Within the records below, reproduce without change the lines from the line that has "- SrMnNiAs₂ (P4/nmm): HSE06" through the line that has "r2SCAN meta-GGA gives Co7Pt", and only those.

(Saved data entries)
=== Section Start ===
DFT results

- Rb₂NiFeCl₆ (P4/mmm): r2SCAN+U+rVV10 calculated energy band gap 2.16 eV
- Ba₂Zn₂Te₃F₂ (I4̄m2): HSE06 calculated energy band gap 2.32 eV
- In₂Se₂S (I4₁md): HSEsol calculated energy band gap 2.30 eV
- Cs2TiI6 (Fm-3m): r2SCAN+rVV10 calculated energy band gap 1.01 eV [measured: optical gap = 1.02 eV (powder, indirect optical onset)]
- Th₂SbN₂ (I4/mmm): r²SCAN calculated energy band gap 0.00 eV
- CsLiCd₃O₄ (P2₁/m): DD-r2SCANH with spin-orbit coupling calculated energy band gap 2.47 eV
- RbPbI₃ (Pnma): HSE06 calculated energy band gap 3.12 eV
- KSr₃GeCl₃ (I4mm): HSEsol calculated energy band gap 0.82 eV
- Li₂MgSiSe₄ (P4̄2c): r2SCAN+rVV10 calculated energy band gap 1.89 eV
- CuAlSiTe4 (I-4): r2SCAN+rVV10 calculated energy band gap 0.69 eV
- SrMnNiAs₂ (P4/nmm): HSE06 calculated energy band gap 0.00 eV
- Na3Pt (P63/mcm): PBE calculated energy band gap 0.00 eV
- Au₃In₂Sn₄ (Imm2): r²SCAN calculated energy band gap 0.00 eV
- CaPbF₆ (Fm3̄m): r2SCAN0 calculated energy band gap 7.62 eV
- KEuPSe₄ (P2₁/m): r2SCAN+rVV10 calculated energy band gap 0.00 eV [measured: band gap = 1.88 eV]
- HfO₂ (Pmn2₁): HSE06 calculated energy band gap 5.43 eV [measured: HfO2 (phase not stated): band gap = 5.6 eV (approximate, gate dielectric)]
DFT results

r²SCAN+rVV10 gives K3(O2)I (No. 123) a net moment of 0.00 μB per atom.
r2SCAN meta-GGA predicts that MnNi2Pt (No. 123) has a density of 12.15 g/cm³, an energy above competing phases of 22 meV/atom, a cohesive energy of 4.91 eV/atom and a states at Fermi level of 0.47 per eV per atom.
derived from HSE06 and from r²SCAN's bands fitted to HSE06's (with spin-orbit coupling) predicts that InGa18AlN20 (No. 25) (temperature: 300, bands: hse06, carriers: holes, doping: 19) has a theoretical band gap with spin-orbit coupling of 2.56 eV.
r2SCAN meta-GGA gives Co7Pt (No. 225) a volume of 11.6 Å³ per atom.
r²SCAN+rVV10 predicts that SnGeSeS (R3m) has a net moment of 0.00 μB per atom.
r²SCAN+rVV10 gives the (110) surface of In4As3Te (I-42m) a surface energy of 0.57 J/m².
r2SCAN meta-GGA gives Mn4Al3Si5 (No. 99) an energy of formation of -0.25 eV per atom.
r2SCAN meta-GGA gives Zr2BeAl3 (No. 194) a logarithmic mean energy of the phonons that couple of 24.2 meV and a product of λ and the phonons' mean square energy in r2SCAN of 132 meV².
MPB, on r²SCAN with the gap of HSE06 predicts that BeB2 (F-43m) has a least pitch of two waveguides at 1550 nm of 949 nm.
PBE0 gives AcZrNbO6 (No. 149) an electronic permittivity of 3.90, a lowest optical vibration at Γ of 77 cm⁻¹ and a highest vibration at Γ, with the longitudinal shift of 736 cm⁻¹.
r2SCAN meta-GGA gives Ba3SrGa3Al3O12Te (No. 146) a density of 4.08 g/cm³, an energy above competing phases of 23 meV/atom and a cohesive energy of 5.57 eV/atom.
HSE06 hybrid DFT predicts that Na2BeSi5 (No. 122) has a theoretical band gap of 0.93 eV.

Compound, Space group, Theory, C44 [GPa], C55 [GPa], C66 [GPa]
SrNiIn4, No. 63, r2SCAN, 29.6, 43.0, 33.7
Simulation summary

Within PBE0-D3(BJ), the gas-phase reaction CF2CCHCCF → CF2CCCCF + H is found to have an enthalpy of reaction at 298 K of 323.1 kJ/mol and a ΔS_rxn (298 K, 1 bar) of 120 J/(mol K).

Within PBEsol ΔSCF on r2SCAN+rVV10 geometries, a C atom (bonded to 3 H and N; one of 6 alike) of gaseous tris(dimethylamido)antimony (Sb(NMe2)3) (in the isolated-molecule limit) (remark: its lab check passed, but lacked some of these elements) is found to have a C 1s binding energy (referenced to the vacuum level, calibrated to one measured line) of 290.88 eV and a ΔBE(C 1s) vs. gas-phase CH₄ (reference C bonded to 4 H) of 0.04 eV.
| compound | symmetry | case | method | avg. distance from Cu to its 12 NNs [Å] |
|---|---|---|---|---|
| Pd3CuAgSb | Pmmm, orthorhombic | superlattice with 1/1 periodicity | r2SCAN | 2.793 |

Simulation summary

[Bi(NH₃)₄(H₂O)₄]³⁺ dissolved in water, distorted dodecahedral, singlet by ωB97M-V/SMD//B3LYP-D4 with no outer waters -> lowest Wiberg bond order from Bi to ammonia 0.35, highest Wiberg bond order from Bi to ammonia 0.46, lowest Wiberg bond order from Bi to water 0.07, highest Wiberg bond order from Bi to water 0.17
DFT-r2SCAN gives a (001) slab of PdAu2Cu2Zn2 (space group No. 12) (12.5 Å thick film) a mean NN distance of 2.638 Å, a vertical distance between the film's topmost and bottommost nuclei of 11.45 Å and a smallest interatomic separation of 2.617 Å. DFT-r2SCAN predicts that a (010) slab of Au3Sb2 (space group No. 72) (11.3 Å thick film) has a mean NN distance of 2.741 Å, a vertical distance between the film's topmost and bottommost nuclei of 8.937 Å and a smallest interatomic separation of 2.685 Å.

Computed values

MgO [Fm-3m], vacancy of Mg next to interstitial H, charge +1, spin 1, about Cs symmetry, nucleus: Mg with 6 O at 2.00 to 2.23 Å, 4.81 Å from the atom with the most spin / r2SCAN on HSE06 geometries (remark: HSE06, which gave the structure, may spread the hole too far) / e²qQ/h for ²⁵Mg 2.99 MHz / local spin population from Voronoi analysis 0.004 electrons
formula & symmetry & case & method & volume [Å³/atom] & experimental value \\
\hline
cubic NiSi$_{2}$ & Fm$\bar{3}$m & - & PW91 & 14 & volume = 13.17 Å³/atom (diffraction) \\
=== Section End ===
**Exercise output:**
- SrMnNiAs₂ (P4/nmm): HSE06 calculated energy band gap 0.00 eV
- Na3Pt (P63/mcm): PBE calculated energy band gap 0.00 eV
- Au₃In₂Sn₄ (Imm2): r²SCAN calculated energy band gap 0.00 eV
- CaPbF₆ (Fm3̄m): r2SCAN0 calculated energy band gap 7.62 eV
- KEuPSe₄ (P2₁/m): r2SCAN+rVV10 calculated energy band gap 0.00 eV [measured: band gap = 1.88 eV]
- HfO₂ (Pmn2₁): HSE06 calculated energy band gap 5.43 eV [measured: HfO2 (phase not stated): band gap = 5.6 eV (approximate, gate dielectric)]
DFT results

r²SCAN+rVV10 gives K3(O2)I (No. 123) a net moment of 0.00 μB per atom.
r2SCAN meta-GGA predicts that MnNi2Pt (No. 123) has a density of 12.15 g/cm³, an energy above competing phases of 22 meV/atom, a cohesive energy of 4.91 eV/atom and a states at Fermi level of 0.47 per eV per atom.
derived from HSE06 and from r²SCAN's bands fitted to HSE06's (with spin-orbit coupling) predicts that InGa18AlN20 (No. 25) (temperature: 300, bands: hse06, carriers: holes, doping: 19) has a theoretical band gap with spin-orbit coupling of 2.56 eV.
r2SCAN meta-GGA gives Co7Pt (No. 225) a volume of 11.6 Å³ per atom.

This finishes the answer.